The agency also affirmed its 'AAA/A-1+' long- and short-term sovereign credit ratings for Britain.

"The outlook revision reflects our view of the robust and broadening recovery in the UK economy, and the further progress that the government is making on consolidating public finances," it said in a statement.

S&P forecast that the British economy would expand by almost 3% this year, and by 2.5% in 2015, propelled by business investment and private consumption.

"We see improving credit and capital market conditions as supportive of growth, along with an expected gradual resumption of positive real wage gains. "We anticipate that the UK's economic recovery will continue to broaden, benefitting the public finances," it noted.

"We expect the domestic economy to continue to expand, and rebalance away form a pre-crisis reliance on private consumption, as productivity performance underpins real wage gains and tradables sectors, both in services and manufacturing, continue to recover," the rating agency added.
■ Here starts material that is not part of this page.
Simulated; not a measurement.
{"formula": "ZrTa2Tc3", "space_group": "P4/mmm", "property": "relaxed structure and formation energy", "method": {"name": "r²SCAN", "program": "dft", "known_error": "On alloys and other crystals with few anions or none in our tests, it missed measured formation enthalpies by 0.05 eV per atom and volumes by 1.5% on average. Its competing phases and elements may have used any of our builds. Put on one zero, their energies agreed within 0.13 meV per atom in nine of ten, but about one magnetic run in fifty ended in another state."}, "notes": ["A learned potential took the relaxation's first steps, and DFT finished it. No distortion of lower symmetry was looked for, except any that an order of spins or orbitals brings, so the crystal may be unstable against one.", "The values with spin–orbit coupling rest on a further run, with no atom moved. All the others leave it out.", "The hull is built from a list of measured and predicted phases of these elements, in the same method. Most of those were relaxed by a learned potential and then loosely by DFT, which in a few left the potential's cell as it was.", "In our tests the cohesive energies of 22 transition metals missed by 0.4 eV per atom on average, and a compound carries its elements' errors in proportion.", "The density takes Tc's mass number as 98.", "The states at the Fermi level are averaged over about 0.1 eV.", "A label such as Tc1 counts that element's sites, in the structure's order.", "The formation energy is relative to ω-Zr (lower in r²SCAN than its usual form), bcc Ta and hcp Tc.", "Our list of phases has no other structure of this formula, so none was compared.", "Technetium has no stable isotope, so this crystal is radioactive."], "structure": {"cell": {"a": 3.197, "c": 9.657}, "sites": [["Zr", "1a", 0, 0, 0], ["Ta", "2g", 0, 0, 0.335], ["Tc", "1d", 0.5, 0.5, 0.5], ["Tc", "2h", 0.5, 0.5, 0.1766]], "relaxed_in": "r²SCAN", "before_relaxation": {"source": "a calculated one from the Open Quantum Materials Database", "space_group": "P4/mmm", "cell": {"a": 3.213, "c": 9.689}, "sites": [["Zr", "1a", 0, 0, 0], ["Ta", "2g", 0, 0, 0.335], ["Tc", "1d", 0.5, 0.5, 0.5], ["Tc", "2h", 0.5, 0.5, 0.1767]]}}, "values": {"formation_energy_eV_per_atom": -0.531, "energy_above_hull_meV_per_atom": 0, "cohesive_energy_eV_per_atom": 7.26, "band_gap_eV": 0.0, "states_at_fermi_level_per_eV_per_atom": 0.46, "unenhanced_sommerfeld_coefficient_mJ_per_K2_per_mol_of_atoms": 1.09, "density_g_per_cm3": 12.56, "volume_Å3_per_atom": 16.45, "magnetic_order": "none", "formation_energy_with_spin_orbit_eV_per_atom": -0.536, "band_gap_with_spin_orbit_eV": 0.0, "states_at_fermi_level_with_spin_orbit_per_eV_per_atom": 0.48, "dimensions_of_bonding": 3, "is_polar": false, "nearest_neighbours_Å": {"Ta–Tc": 2.73, "Zr–Tc": 2.83}, "neighbours": {"Zr": "8 Tc at 2.83 Å, 4 Zr at 3.20 Å and 2 Ta at 3.23 Å", "Ta": "8 Tc (4 at 2.73 and 4 at 2.77 Å), 5 Ta (1 at 3.19 and 4 at 3.20 Å) and 1 Zr at 3.23 Å", "Tc1": "8 Ta at 2.77 Å and 6 Tc (2 at 3.12 and 4 at 3.20 Å)", "Tc2": "4 Ta at 2.73 Å, 4 Zr at 2.83 Å and 5 Tc (1 at 3.12 and 4 at 3.20 Å)"}, "lowest_mixture_of_other_formulas": [{"formula": "ZrTa4Tc5", "space_group": "P4/mmm", "share_of_atoms": 0.714, "formation_energy_eV_per_atom": -0.554, "structure_is_from": "OQMD"}, {"formula": "Zr2TaTc3", "space_group": "P4/mmm", "share_of_atoms": 0.286, "formation_energy_eV_per_atom": -0.465, "structure_is_from": "Alexandria"}], "energy_above_that_mixture_meV_per_atom": -3}, "notes_on_the_results": {"notes": ["The relaxed crystal is itself among the listed phases, one from OQMD.", "No lower state came from starting with parallel spins."]}, "run_times": {"relaxation_and_ground_state": ["The learned potential PET-MAD, first guess at the structure, which DFT may not use (6 atoms): 15 s on 4 vCPUs (AMD EPYC).", "r²SCAN single point, 5 runs (6 atoms): from 7 s (100 k-points, spin-polarised) to 15 s (864 k-points) on 4 vCPUs (Intel Xeon), summing to 53 s.", "r²SCAN relaxation (6 atoms, 384 k-points, 6 steps): 15 s on 4 vCPUs (Intel Xeon).", "r²SCAN relaxation (6 atoms, 864 k-points, 4 steps): 4 s on 16 vCPUs (AMD EPYC).", "r²SCAN single point with band energies (6 atoms, 432 k-points, bands at 207 k-points): 23 s on 4 vCPUs (Intel Xeon).", "r²SCAN single point with density of states (6 atoms, 243 k-points, 1,944-point k-mesh for the density of states): 11 s on 4 vCPUs (Intel Xeon).", "r²SCAN+SOC single point with density of states (6 atoms, 243 k-points, 1,944-point k-mesh for the density of states): 8 s on 16 vCPUs (AMD EPYC).", "Together these used 11 vCPU-minutes."]}}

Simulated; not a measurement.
{"series": "Defects on a site of Au in fcc Au", "what_changes": "the guest", "about": "These values are gathered from the members' own records, and the series may have further members that aren't given here. A pair of members is compared in the methods that have both. The methods disagree on it if two put it in opposite orders, each by more than any stated margin, and it's otherwise too close to tell if one is within that margin. Signs are counted likewise. A percentage is null where the mean size is within the margin. Agreement between methods doesn't show that they're right.", "quantities": [{"quantity": "the relaxation volume, in Å³", "methods_and_checks": ["Plane-wave PAW DFT, from supercells' stresses, with each method on its own lattice. On about 4×4×4 k-points the main method (PBEsol, or RPBE in Fe, Co and Ni) missed 63 measured volumes of solutes and vacancies in elemental metals by just over 25% of their mean size on average, with every clear sign right, which narrowly fails a mark that was set beforehand. It was worst in iron and for both vacancies that were checked, whose contractions came out about twice the measured ones. No compound was checked. The series' departures from straight lines depend on the k-mesh, and are unsure."], "members": [{"member": "Ag on a site of Au", "PBEsol": -0.5, "r²SCAN": -0.3, "RPBE": 0.0}, {"member": "Al on a site of Au", "PBEsol": -2.0, "r²SCAN": -2.9, "RPBE": -3.3}, {"member": "Cd on a site of Au", "PBEsol": 1.8, "r²SCAN": 1.8, "RPBE": 2.4}, {"member": "Co on a site of Au", "PBEsol": -5.1, "r²SCAN": -4.3, "RPBE": -4.9}, {"member": "Cr on a site of Au", "PBEsol": -2.2, "r²SCAN": -1.8, "RPBE": -2.2}, {"member": "Cu on a site of Au", "PBEsol": -4.7, "r²SCAN": -5.1, "RPBE": -5.1}, {"member": "Fe on a site of Au", "PBEsol": -3.8, "r²SCAN": -3.5, "RPBE": -4.1}, {"member": "Ga on a site of Au", "PBEsol": -1.0, "r²SCAN": -1.6, "RPBE": -1.2}, {"member": "Ge on a site of Au", "PBEsol": 1.1, "r²SCAN": 0.6, "RPBE": 0.9}, {"member": "Hf on a site of Au", "PBEsol": 2.9, "r²SCAN": 2.6, "RPBE": 2.4}, {"member": "In on a site of Au", "PBEsol": 3.4, "r²SCAN": 3.1, "RPBE": 3.7}, {"member": "Ir on a site of Au", "PBEsol": -3.2, "r²SCAN": -3.6, "RPBE": -4.4}, {"member": "Li on a site of Au", "PBEsol": -3.6, "r²SCAN": -3.8, "RPBE": -3.7}, {"member": "Mg on a site of Au", "PBEsol": -0.4, "r²SCAN": -0.9, "RPBE": -0.7}, {"member": "Mn on a site of Au", "PBEsol": -2.3, "r²SCAN": -1.8, "RPBE": -2.3}, {"member": "Mo on a site of Au", "PBEsol": -0.7, "r²SCAN": 0.3, "RPBE": -0.8}, {"member": "Nb on a site of Au", "PBEsol": 0.7, "r²SCAN": 0.6, "RPBE": -0.1}, {"member": "Ni on a site of Au", "PBEsol": -6.0, "r²SCAN": -6.4, "RPBE": -6.6}, {"member": "Pd on a site of Au", "PBEsol": -2.7, "r²SCAN": -2.8, "RPBE": -3.0}, {"member": "Pt on a site of Au", "PBEsol": -2.3, "r²SCAN": -2.6, "RPBE": -3.1}, {"member": "Re on a site of Au", "PBEsol": -2.1, "r²SCAN": -1.5, "RPBE": -2.7}, {"member": "Rh on a site of Au", "PBEsol": -3.6, "r²SCAN": -3.8, "RPBE": -4.4}, {"member": "Ru on a site of Au", "PBEsol": -3.5, "r²SCAN": -2.3, "RPBE": -4.4}, {"member": "Sb on a site of Au", "PBEsol": 7.1, "r²SCAN": 7.0, "RPBE": 7.4}, {"member": "Sc on a site of Au", "PBEsol": 1.7, "r²SCAN": 1.7, "RPBE": 1.8}, {"member": "Si on a site of Au", "PBEsol": -1.6, "r²SCAN": -2.2, "RPBE": -2.6}, {"member": "Sn on a site of Au", "PBEsol": 5.2, "r²SCAN": 4.9, "RPBE": 5.7}, {"member": "Ta on a site of Au", "PBEsol": 0.6, "r²SCAN": 0.3, "RPBE": -0.4}, {"member": "Ti on a site of Au", "PBEsol": -1.3, "r²SCAN": -1.1, "RPBE": -1.9}, {"member": "W on a site of Au", "PBEsol": -1.1, "r²SCAN": -0.7, "RPBE": -1.8}, {"member": "Y on a site of Au", "PBEsol": 7.8, "r²SCAN": 8.4, "RPBE": 8.9}, {"member": "Zn on a site of Au", "PBEsol": -2.7, "r²SCAN": -3.2, "RPBE": -3.0}, {"member": "a vacancy of Au", "PBEsol": -6.7, "r²SCAN": -6.9, "RPBE": -6.7}, {"member": "vanadium on a site of Au", "PBEsol": -2.1, "r²SCAN": -1.6, "RPBE": -2.3}], "agreement": {"margin": 0.7, "all methods": {"on_each_member's_sign": {"agree": 27, "disagree": 0, "too_close_to_tell": 7}, "on_each_pair's_order": {"agree": 438, "disagree": 1, "too_close_to_tell": 122}}, "r²SCAN against PBEsol": {"on_each_member's_sign": {"agree": 27, "disagree": 0, "too_close_to_tell": 7}, "on_each_pair's_order": {"agree": 454, "disagree": 1, "too_close_to_tell": 106}, "mean_difference": -0.0147, "mean_absolute_difference_as_percent_of_the_mean_size": 14.3, "mean_absolute_difference_in_changes_between_members_as_percent_of_their_mean_size": 15.0}, "RPBE against PBEsol": {"on_each_member's_sign": {"agree": 29, "disagree": 0, "too_close_to_tell": 5}, "on_each_pair's_order": {"agree": 462, "disagree": 0, "too_close_to_tell": 99}, "mean_difference": -0.282, "mean_absolute_difference_as_percent_of_the_mean_size": 17.2, "mean_absolute_difference_in_changes_between_members_as_percent_of_their_mean_size": 16.9}}}]}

Earlier today, rival agency Fitch had affirmed its AA+ credit rating for Britain and gave it a "stable" outlook, citing also the country's accelerating economic recovery.

Fitch noted that "favourable macroeconomic trends, including strong GDP growth, falling unemployment and inflation close to the Bank of England's 2% target, have continued in the UK economy" since the agency's last review in December.

"Fitch expects the recovery in major advanced economies, including the eurozone, the UK's largest trading partner, to strengthen gradually in 2014-15, while emerging markets growth will be broadly stable, avoiding the risk of sharp slowdown," it said.

Meanwhile, Standard & Poors lowered South Africa's sovereign credit rating to "BBB-", just a notch from junk bond status, citing feeble growth and prolonged platinum strikes.

The agency held its outlook stable, but noted "relatively high" current account deficits and the economy contracting in the first quarter this year partly because of the marathon stoppages as having influenced its decision.